Problem:
Using the listing below, retype exactly the lines starting at the one with "reaction energy relative" and ending at the one with "remark: the polar", and include both.

Dataset excerpts:

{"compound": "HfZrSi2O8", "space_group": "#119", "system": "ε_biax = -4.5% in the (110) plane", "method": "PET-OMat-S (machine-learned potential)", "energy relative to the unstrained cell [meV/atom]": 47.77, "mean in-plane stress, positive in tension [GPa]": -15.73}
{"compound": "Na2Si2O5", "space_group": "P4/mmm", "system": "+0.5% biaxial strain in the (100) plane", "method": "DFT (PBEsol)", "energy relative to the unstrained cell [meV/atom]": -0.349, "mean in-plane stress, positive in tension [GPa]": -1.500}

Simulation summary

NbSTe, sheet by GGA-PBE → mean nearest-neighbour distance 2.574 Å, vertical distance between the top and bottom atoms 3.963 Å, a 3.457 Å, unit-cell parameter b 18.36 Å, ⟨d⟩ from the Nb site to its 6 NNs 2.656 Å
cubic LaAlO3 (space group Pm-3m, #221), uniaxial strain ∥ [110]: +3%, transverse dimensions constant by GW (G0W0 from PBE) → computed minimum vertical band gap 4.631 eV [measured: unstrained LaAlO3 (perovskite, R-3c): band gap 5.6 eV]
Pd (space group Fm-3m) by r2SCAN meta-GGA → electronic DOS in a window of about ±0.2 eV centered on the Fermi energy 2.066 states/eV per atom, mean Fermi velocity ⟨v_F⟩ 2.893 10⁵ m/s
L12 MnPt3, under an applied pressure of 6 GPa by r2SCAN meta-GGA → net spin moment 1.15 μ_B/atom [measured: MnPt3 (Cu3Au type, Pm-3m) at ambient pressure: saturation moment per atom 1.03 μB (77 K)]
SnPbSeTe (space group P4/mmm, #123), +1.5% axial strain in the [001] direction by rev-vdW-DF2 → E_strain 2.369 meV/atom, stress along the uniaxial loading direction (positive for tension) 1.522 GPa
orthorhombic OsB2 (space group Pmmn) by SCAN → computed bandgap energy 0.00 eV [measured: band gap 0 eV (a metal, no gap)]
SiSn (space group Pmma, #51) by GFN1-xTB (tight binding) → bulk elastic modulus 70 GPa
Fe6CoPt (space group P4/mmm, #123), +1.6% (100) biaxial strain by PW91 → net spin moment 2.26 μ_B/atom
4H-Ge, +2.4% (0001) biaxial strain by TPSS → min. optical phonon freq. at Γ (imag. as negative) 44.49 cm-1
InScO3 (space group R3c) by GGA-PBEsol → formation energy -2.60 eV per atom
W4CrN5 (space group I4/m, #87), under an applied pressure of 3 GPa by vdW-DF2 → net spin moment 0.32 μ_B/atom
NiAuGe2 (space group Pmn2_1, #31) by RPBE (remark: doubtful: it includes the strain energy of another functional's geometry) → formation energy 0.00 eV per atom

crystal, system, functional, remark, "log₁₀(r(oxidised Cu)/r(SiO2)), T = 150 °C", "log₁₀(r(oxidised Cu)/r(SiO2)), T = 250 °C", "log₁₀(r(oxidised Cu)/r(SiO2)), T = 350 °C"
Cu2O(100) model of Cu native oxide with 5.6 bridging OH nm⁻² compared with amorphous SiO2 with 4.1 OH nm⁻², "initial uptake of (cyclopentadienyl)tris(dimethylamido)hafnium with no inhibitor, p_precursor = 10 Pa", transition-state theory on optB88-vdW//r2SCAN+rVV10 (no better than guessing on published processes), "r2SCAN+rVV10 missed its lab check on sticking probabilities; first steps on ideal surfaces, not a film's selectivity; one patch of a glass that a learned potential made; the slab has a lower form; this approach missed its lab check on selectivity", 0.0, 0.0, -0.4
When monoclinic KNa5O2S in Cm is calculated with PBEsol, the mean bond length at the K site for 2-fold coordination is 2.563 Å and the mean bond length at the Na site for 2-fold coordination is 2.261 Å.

---

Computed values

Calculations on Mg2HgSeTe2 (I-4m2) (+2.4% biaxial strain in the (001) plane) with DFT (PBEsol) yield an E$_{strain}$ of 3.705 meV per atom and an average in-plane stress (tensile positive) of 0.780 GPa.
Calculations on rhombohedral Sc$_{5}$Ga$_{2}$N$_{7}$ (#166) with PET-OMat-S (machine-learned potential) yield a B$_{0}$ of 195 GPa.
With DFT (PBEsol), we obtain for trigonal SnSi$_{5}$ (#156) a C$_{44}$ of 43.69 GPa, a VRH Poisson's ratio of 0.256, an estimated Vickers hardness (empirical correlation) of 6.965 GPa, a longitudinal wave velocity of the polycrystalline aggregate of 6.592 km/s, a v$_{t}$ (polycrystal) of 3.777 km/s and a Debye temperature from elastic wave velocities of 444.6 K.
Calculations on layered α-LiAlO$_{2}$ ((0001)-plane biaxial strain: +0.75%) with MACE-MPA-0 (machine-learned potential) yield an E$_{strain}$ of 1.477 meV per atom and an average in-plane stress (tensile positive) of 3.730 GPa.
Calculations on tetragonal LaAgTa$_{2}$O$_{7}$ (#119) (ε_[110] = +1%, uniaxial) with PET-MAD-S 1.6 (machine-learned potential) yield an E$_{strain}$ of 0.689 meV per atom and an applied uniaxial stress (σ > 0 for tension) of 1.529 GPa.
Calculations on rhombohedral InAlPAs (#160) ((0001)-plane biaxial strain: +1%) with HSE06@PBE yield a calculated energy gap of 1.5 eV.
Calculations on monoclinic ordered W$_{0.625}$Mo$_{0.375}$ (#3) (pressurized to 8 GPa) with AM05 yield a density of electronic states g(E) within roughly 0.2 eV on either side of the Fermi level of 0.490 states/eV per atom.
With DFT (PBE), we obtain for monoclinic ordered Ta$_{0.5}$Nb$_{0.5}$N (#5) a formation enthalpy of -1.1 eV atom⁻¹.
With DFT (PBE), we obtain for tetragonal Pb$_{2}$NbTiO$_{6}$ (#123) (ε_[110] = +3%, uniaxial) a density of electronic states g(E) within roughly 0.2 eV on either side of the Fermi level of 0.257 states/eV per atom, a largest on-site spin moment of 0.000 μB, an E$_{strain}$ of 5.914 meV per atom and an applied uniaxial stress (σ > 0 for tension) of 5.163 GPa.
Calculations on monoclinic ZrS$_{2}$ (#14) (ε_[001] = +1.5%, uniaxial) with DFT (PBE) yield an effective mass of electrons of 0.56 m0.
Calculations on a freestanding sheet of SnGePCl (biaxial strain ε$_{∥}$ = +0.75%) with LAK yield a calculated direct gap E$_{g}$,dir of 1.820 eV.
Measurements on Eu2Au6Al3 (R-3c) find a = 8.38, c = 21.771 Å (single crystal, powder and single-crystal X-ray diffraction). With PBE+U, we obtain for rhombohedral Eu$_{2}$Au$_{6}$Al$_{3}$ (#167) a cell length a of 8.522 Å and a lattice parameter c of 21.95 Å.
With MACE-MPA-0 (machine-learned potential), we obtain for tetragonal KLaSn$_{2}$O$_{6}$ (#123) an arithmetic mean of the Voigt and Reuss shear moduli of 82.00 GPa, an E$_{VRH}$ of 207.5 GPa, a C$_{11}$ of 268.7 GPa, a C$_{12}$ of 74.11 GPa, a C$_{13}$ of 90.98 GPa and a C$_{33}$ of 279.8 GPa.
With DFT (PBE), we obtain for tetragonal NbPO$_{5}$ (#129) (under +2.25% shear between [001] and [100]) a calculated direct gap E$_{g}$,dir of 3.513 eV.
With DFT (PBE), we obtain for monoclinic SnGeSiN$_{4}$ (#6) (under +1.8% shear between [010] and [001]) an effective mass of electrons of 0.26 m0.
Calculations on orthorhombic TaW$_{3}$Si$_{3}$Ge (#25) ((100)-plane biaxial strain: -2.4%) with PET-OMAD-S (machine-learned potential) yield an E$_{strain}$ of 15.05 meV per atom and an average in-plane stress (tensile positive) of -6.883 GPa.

--

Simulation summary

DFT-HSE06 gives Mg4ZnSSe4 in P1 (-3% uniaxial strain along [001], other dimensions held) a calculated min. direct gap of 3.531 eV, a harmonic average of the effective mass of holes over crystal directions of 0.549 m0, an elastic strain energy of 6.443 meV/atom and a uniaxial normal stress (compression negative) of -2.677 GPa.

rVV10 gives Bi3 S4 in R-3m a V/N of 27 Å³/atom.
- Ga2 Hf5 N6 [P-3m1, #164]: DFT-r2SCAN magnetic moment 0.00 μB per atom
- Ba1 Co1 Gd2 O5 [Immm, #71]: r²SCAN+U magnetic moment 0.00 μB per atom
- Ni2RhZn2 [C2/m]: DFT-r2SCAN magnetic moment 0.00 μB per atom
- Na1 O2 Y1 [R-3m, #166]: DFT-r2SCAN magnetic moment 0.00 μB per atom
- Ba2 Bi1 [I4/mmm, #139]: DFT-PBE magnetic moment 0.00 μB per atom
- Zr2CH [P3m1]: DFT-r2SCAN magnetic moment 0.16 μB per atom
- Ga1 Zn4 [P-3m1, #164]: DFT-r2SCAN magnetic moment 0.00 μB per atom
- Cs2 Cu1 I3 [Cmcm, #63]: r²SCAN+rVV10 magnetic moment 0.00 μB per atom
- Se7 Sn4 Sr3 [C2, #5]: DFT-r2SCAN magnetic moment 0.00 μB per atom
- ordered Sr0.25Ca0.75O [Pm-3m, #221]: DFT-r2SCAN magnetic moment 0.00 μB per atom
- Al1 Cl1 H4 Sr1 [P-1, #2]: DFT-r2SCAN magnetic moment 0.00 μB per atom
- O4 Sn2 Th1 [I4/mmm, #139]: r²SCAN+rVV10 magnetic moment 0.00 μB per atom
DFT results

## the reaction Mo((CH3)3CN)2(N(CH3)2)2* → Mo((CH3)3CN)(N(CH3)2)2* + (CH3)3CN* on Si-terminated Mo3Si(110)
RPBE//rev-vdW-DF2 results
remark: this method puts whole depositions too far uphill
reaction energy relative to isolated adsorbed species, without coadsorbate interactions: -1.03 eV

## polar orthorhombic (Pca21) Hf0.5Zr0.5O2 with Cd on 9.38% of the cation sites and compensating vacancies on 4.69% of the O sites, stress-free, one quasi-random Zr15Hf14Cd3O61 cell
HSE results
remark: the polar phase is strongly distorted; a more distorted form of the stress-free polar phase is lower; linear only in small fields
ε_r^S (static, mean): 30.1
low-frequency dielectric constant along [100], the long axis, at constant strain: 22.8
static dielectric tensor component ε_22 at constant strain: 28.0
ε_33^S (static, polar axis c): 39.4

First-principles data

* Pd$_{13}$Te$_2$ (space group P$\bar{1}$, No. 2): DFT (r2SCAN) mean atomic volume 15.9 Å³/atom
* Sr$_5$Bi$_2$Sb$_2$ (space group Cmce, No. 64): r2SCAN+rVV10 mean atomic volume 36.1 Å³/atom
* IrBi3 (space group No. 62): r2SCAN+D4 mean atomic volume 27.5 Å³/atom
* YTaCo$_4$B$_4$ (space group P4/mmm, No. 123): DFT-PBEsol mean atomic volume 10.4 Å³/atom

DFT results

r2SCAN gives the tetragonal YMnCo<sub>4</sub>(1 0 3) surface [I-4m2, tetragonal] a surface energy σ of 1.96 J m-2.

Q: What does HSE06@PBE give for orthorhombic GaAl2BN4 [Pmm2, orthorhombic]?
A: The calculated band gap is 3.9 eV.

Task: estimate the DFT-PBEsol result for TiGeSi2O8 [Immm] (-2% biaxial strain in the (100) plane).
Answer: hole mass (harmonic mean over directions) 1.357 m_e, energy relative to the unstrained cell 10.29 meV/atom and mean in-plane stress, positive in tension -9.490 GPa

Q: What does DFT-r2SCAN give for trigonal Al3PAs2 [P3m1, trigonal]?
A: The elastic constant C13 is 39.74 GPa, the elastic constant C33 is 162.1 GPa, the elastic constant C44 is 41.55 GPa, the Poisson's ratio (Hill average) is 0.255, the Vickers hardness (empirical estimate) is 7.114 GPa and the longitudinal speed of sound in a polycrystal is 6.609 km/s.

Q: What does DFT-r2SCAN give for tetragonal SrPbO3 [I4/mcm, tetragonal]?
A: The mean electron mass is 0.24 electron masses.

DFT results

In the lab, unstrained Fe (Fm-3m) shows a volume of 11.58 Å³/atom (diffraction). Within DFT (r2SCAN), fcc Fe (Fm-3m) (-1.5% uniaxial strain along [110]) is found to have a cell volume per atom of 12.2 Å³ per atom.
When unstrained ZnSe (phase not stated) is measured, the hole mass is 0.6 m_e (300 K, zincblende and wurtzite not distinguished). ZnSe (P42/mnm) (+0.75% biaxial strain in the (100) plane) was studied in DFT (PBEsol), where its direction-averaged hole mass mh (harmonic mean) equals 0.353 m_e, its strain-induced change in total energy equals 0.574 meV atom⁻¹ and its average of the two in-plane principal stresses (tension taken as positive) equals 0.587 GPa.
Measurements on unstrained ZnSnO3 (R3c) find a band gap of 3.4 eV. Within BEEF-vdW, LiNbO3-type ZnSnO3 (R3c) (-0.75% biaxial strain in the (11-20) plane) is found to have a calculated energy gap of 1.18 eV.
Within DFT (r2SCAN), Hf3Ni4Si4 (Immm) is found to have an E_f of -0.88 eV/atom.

Finished exercise:
reaction energy relative to isolated adsorbed species, without coadsorbate interactions: -1.03 eV

## polar orthorhombic (Pca21) Hf0.5Zr0.5O2 with Cd on 9.38% of the cation sites and compensating vacancies on 4.69% of the O sites, stress-free, one quasi-random Zr15Hf14Cd3O61 cell
HSE results
remark: the polar phase is strongly distorted; a more distorted form of the stress-free polar phase is lower; linear only in small fields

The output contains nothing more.